Words Hurt

sticks and stones may break my bones but words will never hurt me

I hate that saying because it’s so not true. Well, sure sticks and stones may break bones but words do hurt! I was just out enjoying my first bike ride of the season (I only made it 2.33 miles but for my first time out I think that’s fairly decent!)  when a car full of teenage boys drove by. One of them not so kindly yelled out the car window:

“hey lady, get your fat a** off that bike before you pop the tires!”

You know, I know I’m big – ok I know I’m fat. But good grief I don’t need other people, especially some young punk, telling me too. I have bad enough self-esteem issue as it is by my own negative self-talk. I tried to just shrug it off and not let it bother me but it made me cry. Thankfully I had sunglasses on so people I passed didn’t realize I was crying.

I so badly want to get to the point where I don’t care what people say about me. It stinks that my feelings get hurt so easily. And why do people think that (1) it’s ok to say rude things, (2) to put someone down that’s out there exercising?

This isn’t the first time I’ve had teens say something mean to me. It just makes me sad that I’m out there being active and that’s not good enough apparently. Our society is so focused on girls needing to be stick thin to be beautiful. I’ll never be stick thin – even in my skinniest days I was still a size 10/12. I am built with a large frame (I guess that’s how you say it) – I have very wide shoulders, wide hips, etc. I’m not built to be stick thin nor do I want to be like that.

Why can’t people understand that just because you’re a bigger person doesn’t mean you don’t enjoy exercising like taking walks or bike rides? I love riding my bike and taking walks. Is that such a bad thing? Apparently for these teen boys it was a bad thing 🙁


6 Responses to Words Hurt

  1. Rae Rae J says:

    I would like to be all “ignore those jerks” but its the very reason I stopped walking on our road last year and bought a treadmill. I know the feeling. 🙁

  2. Serena says:

    I’m so sorry to hear you had that experience. Only someone miserably unhappy himself would say something so nasty. I don’t know if that helps but I believe it’s true.

    Don’t give up!

  3. Eve says:

    Its really sad how rude the younger generation has become these days. When something like that happens to me, I put on my “I didn’t hear a thing” mode and just walk off. It’s whats on the inside that counts, its only shallow people-jerks- who focus on the outer appearance.Beauty is not about being thin, it’s simply being comfortable in your own skin.

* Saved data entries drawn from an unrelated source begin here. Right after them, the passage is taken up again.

ML estimates for possibly hypothetical materials (not simulated directly):

formula, symmetry, functional, predicted energy gap [eV]
Rb₂KLuBr₆, "Fm-3m, #225", ML-DFT-HSE06, 5.5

ML estimates for real and hypothetical materials:

Sr₄Ga₃Ag (Pmm2) by ML-DFT-r2SCAN → elastic constant C66 20.7 GPa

Estimates, from a fitted model

Each compound, then its ML-estimated volume per atom [Å³/atom]
MnTe2O4, 16.01
Cd7Si2As4H2O22 (P21/c), 12.53
Cd0.2Fe0.8Cr2O4, 10.65
Mg3P2H6O11, 9.25
Sr9Gd3In3HgS19, 24.4
La3InNiPb2S9, 23.5
Li3VF7, 10.72
Rh2O9Br6, 18.09
K3WN3, 20.1
CdC4Cl2O5Te3, 22.5
RbAgC2O1.4N0.6, 18.98
Cu5Ge5H4Br13N, 24.3
RbCu2HRu2O7, 12.51
BTe18O2Br15, 32.7
Eu6Mn2Ru6O25, 11.92
Ba3Te3.88S0.12O11, 18.29
Sr3SnTe, 37.4
NaNbZnO4 (No. 95), 12.24
Sr2NdVO6, 15.01
H7AuTe6NCl3O, 19.39
K2Rb3Ca3AgP4, 31.1
FeSi0.97Ge0.03P3O11, 12.16
LaAl3(BiO3)4, 13.17
Sr2ScO3FeAs, 16.00
NiMgVO4F, 11.20
Al4ZnAs4Se, 22.7
Bi2Br13Co2Cs, 32.7
YB7W3 (No. 62), 9.99
Ag8CeSi6O18, 13.22
K0.15Cs0.85S2AuO8, 15.48
SrHFe3Ge2O9, 11.77
Yb2Au4As3, 20.0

ML-DFT (r2SCAN) predicts that Rb6ReAg5C6O21 [P-1] has an estimated least direct gap with spin-orbit coupling of 1.1 eV.
ML-DFT (r2SCAN) predicts that Mg₃ZnO₄ [Pmmm] has an electronic polarisability of 8 Å³ per formula unit.
ML-DFT (r2SCAN) gives Mg₃CdO₄ [R-3m] a hole density of states mass of 5 m_e.
ML-DFT (r2SCAN) predicts that CsRbHf₈S₆ [P1] has a reflectance (633 nm) of 41 %.
ML-r2SCAN+rVV10 predicts that K(110) on top of Al-ended Ti₂AlC(0001) (remark: this method failed a lab check) has a contact angle of 0 degrees.
ML-r2SCAN shifted to the HSE06 gap predicts that LaYAl2O6 [C2/m] has a birefringence at long wavelengths of 0.03.
ML-r2SCAN+U gives TiVO₄ [C2/m] a volume of 12 Å³/atom.
ML-DFT (r2SCAN) predicts that KMgNi3Ir4O14 [C2/m] has a states at Fermi level of 0.28 per eV per atom.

Within ML-r2SCAN+rVV10, Cd3ZnCl8 (R-3m) is found to have an electron effective mass of 0.4 m₀.

Within ML-r2SCAN+rVV10, the (11-2) surface of Ba₇Se₅S (C2) is found to have a WF of 2.1 eV.

monolayer MoSi₂N₄/Sn(101) was studied in ML-r2SCAN+rVV10, where its unrelaxed work of separation W_sep equals 0.3 J/m^2.

Within ML-r²SCAN, Ca₃Ge₂As₄ (P2₁/c) (at 300 K) is found to have a phonon thermal conductivity of the isotopically pure crystal of 4 W/m·K.

A tungsten antisite on the germanium site (W(Ge)) in Ag₆GeWS₈ (F-43m) was studied in ML-r2SCAN with HSE06 band edges (remark: further charges may be stable), where its (+1/0) charge transition level above the VBM equals 0.9 eV.

Within ML-r²SCAN, Ca₄P₂Au (R-3m) is found to have a K0 of 40 GPa.

Within ML-r²SCAN, the (110) surface of La₅PtGa₂ (Pbam) is found to have a WF of 2.7 eV.

Sr on Bi's site in SrBi2Ta2O9 (Cmc21) was studied in an ML model of the study of a defect (r2SCAN, against HSE06's band edges) (remark: further charges may be stable), where its defect formation energy E_f (EF at midgap, most favorable chemical potentials) equals 0.4 eV.

The (100) surface of Sc₂PdO₆ (P2₁2₁2₁) was studied in ML-r²SCAN, where its surface energy γ equals 1.1 J/m^2.

Within ML-r2SCAN with HSE06 band edges, Cl on O's site in ZnAl2SnO6 (P21) (remark: further charges may be stable) is found to have a (+1/0) charge transition level above the VBM of 4.3 eV.

C₈H₉BrO₂ (Pnma) was studied in ML-r2SCAN+rVV10, where its heat of formation equals -0.2 eV per atom.

Pb2CdSi2O7 (Cm) was studied in ML-r²SCAN, where its electronic part of the relative permittivity at the r²SCAN level equals 3.9.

Predictions of a model fitted to DFT for real and hypothetical materials

crystal  symmetry  system  functional  remark  result
Hg3ZnTe4(100) surface  #215  -  an ML model of the study of adsorption in HSE06+D4 (starting from r²SCAN+rVV10's structures)  -  adsorption energy of S by HSE06+D4 0.78 eV
Sb3Sc on a-Al2O3  -  -  ML-r2SCAN meta-GGA  a learned potential made the glass; this method failed a lab check  effective work function 3.98 eV
SrCd7Mn5Ti3O24  #8  -  ML-r²SCAN+U  -  mean electron effective mass 1.60 m_e
crystalline Sr3HfN4 on a-Al2O3  -  -  ML-r2SCAN meta-GGA  a learned potential made the glass; this method failed a lab check  effective work function 3.54 eV
amorphous Si81Hf14La5 oxynitride with 23% N  -  -  ML-r2SCAN meta-GGA  a learned potential made the glass  formation energy -2.50 eV/atom
RaCaFe2Cu4O10  #2  -  ML-r2SCAN meta-GGA  -  shear modulus 51 GPa
Te33H20  #82  -  ML-r²SCAN+rVV10  -  mean electron effective mass 0.68 m_e
Tl2CaTe2  #166  hydrogen interstitial  an ML model of the study of a defect (r²SCAN, against HSE06's band edges)  further charges may be stable  defect's formation energy in mid-gap, under the growth that favours it 1.24 eV
In0.875Al0.125As0.9375P0.0625/GaAs, strained to GaAs (001)  -  -  ML-HSE06 with spin–orbit coupling  this method failed a lab check  electron barrier from the first layer into the second 0.39 eV
glassy IGTO (Sn:Ga:In = 80:14:6)  -  -  ML-r2SCAN meta-GGA  a learned potential made the glass  static dielectric constant 14.4
Mn4Al5Zn12IrPt2  #164  -  ML-GGA-PBEsol  -  phonon-limited resistivity at 300 K 34.4 μΩ cm
TiN(100)/Sr2PdO3(001) stack  -  -  ML-r²SCAN+rVV10 with HSE06 band edges  this method failed a lab check  electron barrier 0.38 eV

Thank you for sharing that sad experience. Keep writing:)

  4. Tish - Admin says:

    Thank you for your comments ladies. I need to learn to just let things like this roll off my back…easier said than done unfortunately. I just don’t understand how the teens today can be so awful. I’ve had several run-in’s with teens now that have said mean, hateful, hurtful things to me 🙁

  5. Dawn says:

    I had this happen too. I was out with my daughters walking to a football match and there were crowds of young men. We all reached a crossing on the road at the same time as a similarly fat woman as myself and the boy behind said loudly..Look at the state of those two, its disgusting. My youngest held my hand and squeezed it to encourage me and I cried knowing my daughters heard that nasty comment, and I was ashamed. One of the joys of being nearly at goal is to walk confidently though crowds of teenage boys knowing there are going to be no more fat comments. On the one hand, they are ignorant fools whose opinions dont matter but on the other hand, they do matter because they hurt but winning the diet war also beats the comments away and it feels great. You CAN do it

    • Tish - Admin says:

      Sorry to hear that happened to you Dawn but how sweet of your daughter to have picked up on you needing to know that it would be ok and squeezed your hand. congrats on being close to goal!